Ice, ice cream, screamers, fishing tackle, booze, DVDs, propane, toys, souvenirs, batteries, and maybe even a latte, or a pair of wooden shoes — all in one place, the summer beach store.
You never know what you’re going to need, want or run out of when vacationing — but chances are you’ll find it at the summer beach store down the road from the lake or campsite.
Two separate stores along Gull Lake have been friends to holidayers for many years. The Wooden Shoe Gull Lake is on the south end of the lake and Parkland Beach General Store is on the north end.
“Can you just give me a minute, I’m just serving up some burgers and fries,” says Parkland Beach store owner Jill Mitchell, so the interview is done between her running the till and pauses in customer traffic.
Mitchell and her husband Robert came to Canada from the United Kingdom in 2003. They eventually ended up owning store seven years ago.
“I just fancied the challenge and I’d never worked in a store in my life or used the till in fact,” the former youth worker said.
The store is unusual in that it also is able to sell alcohol, a big seller, said Mitchell. But they also sell a lot other things like ice cream and cold drinks It has a small kitchen for take out food.
“We certainly try to sell everything. … the usual things including ice cream, children’s toys, a bit of everything really.”
When summer hits, it’s batteries, dairy products, frozen meals, maggots and worms and other things in big demand.
When they took over the store, located on Parkland Beach road off Hwy 771, the community helped them with ideas on what to sell. They operate year-round and the winter is busy enough selling fishing equipment to ice fishers.

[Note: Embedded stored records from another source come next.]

Computed values

According to DD-RSH-CAM, Na2SrSnSe4 [I-42m, No. 121] has a calculated DD-RSH-CAM band gap of 3.61 eV.
At the DD-RSH-CAM level, MgAl2SiN4 [Pmn21] shows a calculated DD-RSH-CAM band gap of 6.58 eV.
At the DD-RSH-CAM level, perovskite SrGeO3 shows a calculated DD-RSH-CAM band gap of 3.23 eV. Measurements on it find a band gap of 2.7 eV (cubic perovskite).
According to DD-RSH-CAM, Li4P2O7 [P-1] has a calculated DD-RSH-CAM band gap of 10.81 eV.
According to DD-RSH-CAM, NaSbF6 [Fm-3m, No. 225] has a calculated DD-RSH-CAM band gap of 13.72 eV.
According to DD-RSH-CAM, rock salt SrO [Fm-3m, No. 225] has a calculated DD-RSH-CAM band gap of 6.39 eV. As measured, it has a band gap of 5.8 eV.
At the DD-RSH-CAM level, Cd5TeS4 [I-4m2, No. 119] shows a calculated DD-RSH-CAM band gap of 1.70 eV. Experimentally, CdS0.8Te0.2 (alloy) has an optical gap of 2.0 eV (film, direct allowed transition, Tauc plot).
At the DD-RSH-CAM level, MgSnF4 [C2] shows a calculated DD-RSH-CAM band gap of 6.04 eV.
At the DD-RSH-CAM level, Ca4Ta2O9 [P-3c1, No. 165] shows a calculated DD-RSH-CAM band gap of 7.98 eV.
At the DD-RSH-CAM level, ZnIn2GeN4 [Pc, No. 7] shows a calculated DD-RSH-CAM band gap of 1.82 eV.
According to DD-RSH-CAM, Zn2(BO3)(OH) [P2_1, No. 4] has a calculated DD-RSH-CAM band gap of 7.60 eV. Experimentally, it has a band gap of 5.33 eV (powder, 295 K, diffuse reflectance).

Located next to a marina, Mitchell said she has noticed a big change in activity since the Parkland Beach Summer Village posted signage at both ends of Hwy 771. A lot of people don’t realize there is a beach, said Mitchell.
Many people go to Aspen Beach Provincial Park’s day use area, on the south end of Gull Lake, but there have been occasions lately that no one can get in after 11 a.m. because they are full.
Mitchell works at the store full time by herself while her husband works in Red Deer.
As for ice sales, “Oh my gosh, now we’re talking. I bag the ice. That’s a big seller. I have an ice machine. I had forgotten about the ice on purpose.”
The store is flanked on two sides by RV parks. On hot days she sells a lot of ice cream, but sales are right across the board, and on cooler days it’s chocolate bars, chips and dip.
And because of her European background, she also sells lattes and cappuccinos.
Down south, at the Wooden Shoe Gull Lake, manager Caitlin Luymes has been busy at the store “with the blue roof.”
Luymes worked at the store — owned by her cousins Val Vanaaken and Christy Luymes — as a summer job for eight years, and has been full time for the past three. A staff of eight people work there because it also has a restaurant, which offers a buffet on weekends.
“It’s been really busy. We actually sold 25 tubs of ice cream on (June 27) in six hours. It’s been crazy, especially with the heat.” They ran out of ice — something that hardly ever happens — that same weekend when temperatures in Central Alberta hovered around 30C.
The most popular ice cream flavours appear to be tiger and Rolo but they do sell a lot of plain vanilla as well, Luymes said.
Also a year-round store, the summer is busier because the beach is open.
A lot of people come in looking for things like ketchup, camping supplies like eggs and bacon, hot dog roasting sticks, table cloths, ropes, flashlights, said Luymes.
“Fishing gear in the winter is one of our biggest sales, live and frozen bait. Lots of people ask for different kinds of hooks. We try and help out as best as we can.”
This store also has something people from as far away as Texas want.
The area has a lot of people of Dutch ancestry so the store stocks a variety of Dutch food items like licorice, soups and cake mixes.
And for something unusual and indicative of the versatility of the summer beach store, they also sell modern style, black “wooden shoes” also known as klompens.
“I just got off the phone with a lady that is taking six pairs to Texas,” Luymes said.